Aixtron’s announcement last Friday that is in talks with Chinese investment group Fujian Grand Chip Investment Fund (GCI)’s German subsidiary has attracted criticism from one of the group’s largest shareholder Argonaut Capital, according to a Financial Times report.
GCI has offered to purchase company shares at EUR 6 per share, and the transaction is expected to value EUR 670 million (US $750 million).
One of Aixtron’s largest shareholders Argonaut Capital has been critical of the proposed takeover, though. The financial institute has a 8% stake in Aixtron, or about 9.7 million shares.
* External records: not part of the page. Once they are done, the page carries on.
Calculated properties

We ran r2SCAN+rVV10//rev-vdW-DF2 on the reaction Ru(acac)3* → Ru(CH3C(O)CHC(CH2)O)(acac)2* + H* on Ru(0001) precovered with 12.6 Si per nm² (1.59 nm² cell, acac: acetylacetonate) (remark: the same calculation in rev-vdW-DF2 missed its lab check on clean surfaces' barriers; the layer has a lower arrangement that the search missed; the barrier may be far too high, as the path may not begin at the reactant's lowest pose; the surface itself rearranges; the layer rearranges into a lower form than its reference; the search may have missed a lower arrangement of the layer; only an estimate, as no saddle converged) and found that its transition-state level on the energy profile, with the gas-phase reactant as zero is -0.90 eV.
When the loss of one O atom from adsorbed CO2 to the Mo(110) surface, leaving CO* and O*, at a carbon precoverage of 5.3 atoms per nm² (slab cell with a surface area of 1.12 nm²) is calculated with r2SCAN+rVV10//rev-vdW-DF2 (remark: the same calculation in rev-vdW-DF2 missed its lab check on clean surfaces' barriers; the layer has a lower arrangement that the search missed; the surface itself rearranges; any barrier to entering the layer is left out), the transition-state level on the energy profile, with the gas-phase reactant as zero is -1.75 eV.
We ran optB88-vdW//rev-vdW-DF2 on the reaction CH3CH2OH* → CH2CH2OH* + H* on Rh(111) precovered with 6.0 Cl per nm² (1.01 nm² cell) (remark: the same calculation in rev-vdW-DF2 missed its lab check on clean surfaces' barriers; any barrier to entering the layer is left out) and found that its transition-state level on the energy profile, with the gas-phase reactant as zero is -0.03 eV.
When the reaction Cu(dmap)2* → Cu(dmap)* + dmap* on Al-terminated θ-CuAl2(001) precovered with 3.8 CH3 per nm² (1.83 nm² cell, dmap: 1-dimethylamino-2-propoxide) is calculated with RPBE//rev-vdW-DF2 (remark: the saddle has no imaginary mode on a rigid slab; the surface itself rearranges; the layer rearranges into a higher form than its reference, and a lower one may exist; the search may have missed a lower arrangement of the layer), the transition-state level on the energy profile, with the gas-phase reactant as zero is -1.46 eV.
We ran rev-vdW-DF2 on the loss of one H atom from adsorbed NH3 to the Ir(111) surface, leaving NH2* and H*, at a fluorine precoverage of 13.6 atoms per nm² (slab cell with a surface area of 1.03 nm²) (remark: this method missed its lab check on clean surfaces' barriers; any barrier to entering the layer is left out) and found that its transition-state level on the energy profile, with the gas-phase reactant as zero is -0.84 eV.
When HCN* → CH* + N* on Si-terminated tetragonal MoSi2(112) with 16.9 preadsorbed Si atoms/nm² (slab cell with a surface area of 1.24 nm²) is calculated with r2SCAN+rVV10//rev-vdW-DF2 (remark: the same calculation in rev-vdW-DF2 missed its lab check on clean surfaces' barriers; the layer has a lower arrangement that the search missed; the barrier may be too high, as the path starts above the reactants' lowest state; the surface itself rearranges; counts from the reactant's rearranged layer; the top may be too high, as its layer is in a higher form than the reactant's), the transition-state level on the energy profile, with the gas-phase reactant as zero is -0.74 eV and the transition-state energy relative to that on the clean surface, both referenced to the gas phase is -0.04 eV.
When the reaction Al(iPr-amd)I2* → Al(iPr-amd)I* + I* on Al/Co-terminated CoAl(110) (iPr-amd: N,N'-diisopropylacetamidinate) is calculated with RPBE//rev-vdW-DF2 (remark: the program warned about an electronic state), the transition-state level on the energy profile, with the gas-phase reactant as zero is -1.33 eV.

Barry Norris, Chief Investment Officer of Argonaut Capital has questioned whether the buyout price was actually worth the value for shareholders, since Aixtron had injected about EUR 300 million in R&D over a span of five years.
He was concerned GPI had made an “opportunistic bid” and questioned whether an industry buyer could have provided better results than private equity investors.
“It is really not clear whether this change in management is going to result in any tangible increase in revenues or profits,” he said.
In contrast, Aixtron Chairman Kim Schindelhauer has been optimistic about the benefits from the transaction. He told board members the transaction was a positive development for shareholders, and would aid the launch of Aixtron new products on the market. Moreover, GCI would be able to provide local market insights that would support the company’s business operations in Asia, he added.
The latest transaction would help the company grow and expand its workforce, and the company will not reduce its workforce.